The car has ABS, ESP and I think also EBD. As far as I know, the brake pressure is only created mechanically by the driver pushing the pedal, and amplified by the brake booster. The pressure is then handled by the aforementioned systems. How is it then, that the car can brake on its own without me touching the pedal?

2 Answers 2


The original ABS systems only modulated pedal pressure. Some systems only worked on two of four wheels.

"Better" or later systems could modulate all four wheels. Even more developed was the ability to modulate each wheel independently.

Modern systems have an electric pump, which pressurizes a reservoir. Sometimes you can hear them whine for a few seconds on startup (modern Honda Civic comes to mind).

These systems can compensate for "too much" as well as "not enough" pedal pressure. Through sophisticated electronics, they can possibly even do a variety of other tasks:

  • Retard cruise control or steep slope descents
  • Emergency braking triggered by proximity radar
  • Traction control to redirect torque across a differential away from the slipping wheel
  • Dynamic handling assist that can figure out which wheel to drag in a corner and help steer/pivot or prevent spinout.
  • Automated parallel parking assist
  • Launch control

These are just a few off the top of my head. I'm certain there are several more, and more to come.
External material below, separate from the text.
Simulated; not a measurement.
{"formula": "KAlW2O8", "space_group": "P-3m1", "property": "electric field gradients and quadrupole couplings", "method": {"name": "r²SCAN", "program": "dft", "known_error": "In our tests on 74 crystals, 83 quadrupole couplings of various elements lay typically 10% from the measured ones, and within 25% four times in five, though small ones can be far off."}, "notes": ["The gradients are for atoms at rest. Vzz is the tensor's principal value of largest size. A coupling is the size of eQVzz/h, for the isotope's tabulated quadrupole moment Q (Stone, IAEA, INDC(NDS)-0833, 2021). A site's number counts its element's sites in the structure's order.", "Spin–orbit coupling is left out, which can move the gradients at and beside W. In our tests it moved some heavy elements' by next to nothing, and Bi's in Bi₂Se₃ by over half.", "We haven't compared a gradient at W with measurement, so the known error doesn't cover it.", "The remaining notes are on the crystal's structure and ground state.", "In a wide-gap oxide of Ti, V, Nb, Ta, Mo or W, the gap in r²SCAN is typically 0 to 15% below the measured edge of absorption, by our tests."], "values": {"sites": {"K": {"Vzz_1e21_V_per_m2": -2.61, "asymmetry": 0.0, "isotope": "39K", "quadrupole_coupling_size_MHz": 3.8, "highest_NQR_line_MHz": 1.9}, "Al": {"Vzz_1e21_V_per_m2": -0.094, "asymmetry": 0.0, "Vzz_axis": "along c", "isotope": "27Al", "quadrupole_coupling_size_MHz": 0.332, "highest_NQR_line_MHz": 0.1}, "W": {"Vzz_1e21_V_per_m2": 5.25, "asymmetry": 0.0}, "O1": {"Vzz_1e21_V_per_m2": 0.46, "asymmetry": 0.0, "isotope": "17O", "quadrupole_coupling_size_MHz": 0.286, "highest_NQR_line_MHz": 0.086}, "O2": {"Vzz_1e21_V_per_m2": 4.05, "asymmetry": 0.28, "isotope": "17O", "quadrupole_coupling_size_MHz": 2.51, "highest_NQR_line_MHz": 0.741}}}, "structure": {"cell": {"a": 5.571, "c": 7}, "sites": [["K", "1a", 0, 0, 0], ["Al", "1b", 0, 0, 0.5], ["W", "2d", "1/3", "2/3", 0.2612], ["O", "2d", "1/3", "2/3", 1.0126], ["O", "6i", 0.1576, 0.8424, 0.341]], "relaxed_in": "r²SCAN", "starting_structure": "a calculated one from the Open Quantum Materials Database"}, "ground_state": {"method": "r²SCAN", "program": "dft", "energy_above_hull_meV_per_atom": 11, "magnetic_order": "none"}, "notes_on_the_results": {"notes": ["By Löwdin's projections, Al's p orbital along the axis of Vzz holds 0.45 electrons, and the two across it 0.42 each on average. These counts move charge from anions to cations, so they compare only between sites with like neighbours, and to about 0.03 electron. In our tests an imbalance of under 0.2 electron followed the gradient poorly."]}, "run_times": {"this_property": ["r²SCAN single point with electric field gradients (12 atoms, 288 k-points): 15 s on 4 vCPUs (AMD EPYC).", "r²SCAN single point (12 atoms, 288 k-points): 8 s on 4 vCPUs (AMD EPYC).", "Together these used 92 vCPU-seconds."]}}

While you won't find Lauch Control in all but hyper sports cars, some Volvos have Dynamic Stability Control (they may call it something slightly different).

I'm not current with BMW and Mercedes offerings, but I do know that they offer a menu of features beyond "anti-lock braking" on the higher-end [more expensive] vehicles.
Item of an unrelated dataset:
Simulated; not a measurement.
{"formula": "FeRh2Zn", "space_group": "Fm-3m", "property": "plasma frequency and Fermi velocity", "method": {"name": "r²SCAN", "program": "The DFT code and BoltzTraP2 26.3.1", "known_error": "In our tests on 28 metals, its plasma frequencies missed the measured ones by 13% in the median and were mostly too high, most of all in the magnets Fe and FeSn, at 1.7 and 2.6 times the measured."}, "notes": ["BoltzTraP2 interpolated the bands from 328 irreducible k-points. The sums over the Fermi surface are at 300 K, without spin–orbit coupling. The plasma frequency is Drude's, unscreened. All electrons are taken to have one mean free path λ, which isn't calculated. Correlations that make electrons heavier are left out.", "These are the figures of the magnetic order that is given, and can change much with that order.", "The remaining notes are on the crystal's structure and ground state.", "r²SCAN can give a metal moments that are too large, or that the real one lacks, and can choose the wrong order."], "structure": {"cell": {"a": 5.963}, "sites": [["Fe", "4a", 0, 0, 0], ["Rh", "8c", 0.25, 0.25, 0.25], ["Zn", "4b", 0.5, 0.5, 0.5]], "relaxed_in": "r²SCAN", "starting_structure": "a calculated one from the Open Quantum Materials Database"}, "values": {"plasma_frequency_eV": 5.1, "rms_fermi_velocity_1e5_m_per_s": 5.9, "resistivity_times_mean_free_path_1e-16_ohm_m2": 13.5, "spin_polarisation_of_current_percent": 60}, "ground_state": {"method": "r²SCAN", "program": "dft", "energy_above_hull_meV_per_atom": 0, "magnetic_order": "ferromagnetic"}, "notes_on_the_results": {"notes": ["The mean plasma frequency is 4.56 eV for the majority spin and 2.27 eV for the minority spin, which add in squares. In these sums the two spins have 0.23 and 0.15 states per eV and atom, with root-mean-square velocities of 6.74 and 4.24 × 10⁵ m/s. With one relaxation time, the current's spin polarisation is 60%, in favour of the majority spin."]}, "run_times": {"this_property": ["r²SCAN single point with band energies, 5 runs (4 atoms, 16×16×16 k-mesh, spin-polarised): from 17 s (bands at 145 k-points) to 26 s (bands at 320 k-points) on 4 vCPUs (AMD EPYC), summing to 1.8 min.", "BoltzTraP2, band interpolation and Boltzmann transport, 3 runs (4 atoms): from 16 s (9 bands, 56 irreducible k-points) to 17 s (10 bands, 328 irreducible k-points) on 4 vCPUs (AMD EPYC), summing to 50 s.", "Together these used 11 vCPU-minutes."]}}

Even my lowly 2018 Toyota Sienna van (don't get me wrong; I love it) has emergency braking, traction control, and some other high end features which are effected with the ABS "pump".
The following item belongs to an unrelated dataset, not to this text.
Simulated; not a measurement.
{"formula": "Mg4Au2Sn", "space_group": "R-3m", "property": "orbital make-up of the electronic states", "method": {"name": "r²SCAN, with Löwdin's projections of the states", "program": "our DFT code", "known_error": "In our tests on 61 crystals, our DFT code and VASP agreed within 0.05 eV on a centre and 1 point on a share nine times in ten, but another choice of orbitals often changes a share by 10 to 60% of itself, and typically moves a centre by 0.1 eV, or by 0.3 for an early metal's d and 0.7 for a metal's p."}, "notes": ["Our DFT code projects the states on free atoms' orbitals, made orthogonal by Löwdin's method, and our own script averages over energy, so counts and shares are approximate.", "A shell's centre is the mean energy of the middle 80% of its filled states, over all its element's atoms, and its marks are the means around their 10% and 90% points. Its count includes its share of the bonds, so a formally empty shell has one too.", "Energies are from the Fermi level, and states are counted down to −12 eV, or −17 for Sn 5s and Sn 5p. A shell may have gaps between its marks, so its centre is a mean and needn't be a level. Weight in a distant band can pull a mark far out, and the centre too.", "Densities of states are of both spins, and are converged to about 5%, except beside narrow peaks and in dips. Those at the Fermi level are averaged over about 0.1 eV, so beside a steep edge they take in its tail.", "These states are calculated without spin–orbit coupling, which would split Au 5d and Sn 5p."], "caution": "Some of these results are doubtful; see the notes after them.", "structure": {"cell": {"a": 4.632, "c": 23.598}, "sites": [["Mg", "6c", 0, 0, 0.1308], ["Mg", "6c", 0, 0, 0.3889], ["Au", "6c", 0, 0, 0.2446], ["Sn", "3a", 0, 0, 0]], "relaxed_in": "r²SCAN", "starting_structure": "a calculated one from the Alexandria database"}, "values": {"filled_shells": {"Au 5d": {"electrons_per_atom": 9.8, "centre_eV": -5.16, "lower_mark_eV": -5.6, "upper_mark_eV": -4.5}, "Sn 5s": {"electrons_per_atom": 1.8, "centre_eV": -7.47, "lower_mark_eV": -9.4, "upper_mark_eV": -2.7}, "Sn 5p": {"electrons_per_atom": 4.0, "centre_eV": -2.9, "lower_mark_eV": -6.2, "upper_mark_eV": -0.7}}, "states_at_the_fermi_level_per_eV_per_atom": 0.32, "mean_states_per_eV_per_atom_in_ranges_from_the_fermi_level": {"−1.5 to 0 eV": 0.31, "−0.3 to 0 eV": 0.31, "0 to 0.3 eV": 0.29, "0 to 1.5 eV": 0.3}, "shares_at_the_fermi_level_percent": {"Sn 5p": 21, "Au 5d": 3, "Sn 5s": 3, "the rest": 73}, "states_at_the_fermi_level_per_eV_per_atom_of_its_element": {"Au 5d": 0.039, "Sn 5s": 0.062, "Sn 5p": 0.48}}, "ground_state": {"method": "r²SCAN", "program": "our DFT code", "energy_above_hull_meV_per_atom": 80, "magnetic_order": "none"}, "notes_on_the_results": {"notes": ["Within 1.5 eV of the Fermi level the density of states, per eV and atom and averaged over about 0.1 eV, is highest (0.34) at the lower end of that range. Within 1.5 eV of the Fermi level it is lowest (0.27) at +1.35 eV.", "The rest of the states lies in shells that aren't named, such as most elements' outer s, or in no orbital, as between the atoms. At the Fermi level it is so large that the named shells are a poor description. Most metals' empty p shells aren't projected on, so their neighbours' counts and shares take in part of that weight."]}, "run_times": {"this_property": ["Our DFT code, r²SCAN single point with density of states (7 atoms, 9×9×9 k-mesh, 17×17×17 k-mesh for the density of states): 14 s on 16 vCPUs (AMD EPYC)."]}}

The abs system can provide the function to engage the brakes.

  • The diagram I looked at showed the ABS pump cycling a valve to open or close a chamber of pressure before the slave sylinder. Is the pump also providing brake pressure then? I'd be happy to read any articles if you know of one that explains it - I haven't found any
    – Erik
    Commented Jan 12, 2019 at 15:55
  • 1
    Hmm, wonder what "pump" stands for? If the other systems like ESP and EBD call for braking at one or more wheels then that needs to come from somewhere...
    – Solar Mike
    Commented Jan 12, 2019 at 16:05
  • well I suppose it the pump provides pressure for braking, but I'm not sure so I'm asking you. As far as I've understood, in traditional abs systems the pressure is used to cycle a valve, not provide brake pressure.
    – Erik
    Commented Jan 12, 2019 at 16:13
  • The valve cycles to allow or prevent the pressure getting to that particular brake...
    – Solar Mike
    Commented Jan 12, 2019 at 16:22
  • Yes, that I understood. But the pressure created by the pump is, as far as I understand, not used for anything else than cycling the valve in traditional abs systems. So my question is then, does the pressure from the pump also provide braking pressure in my car and other fairly new models?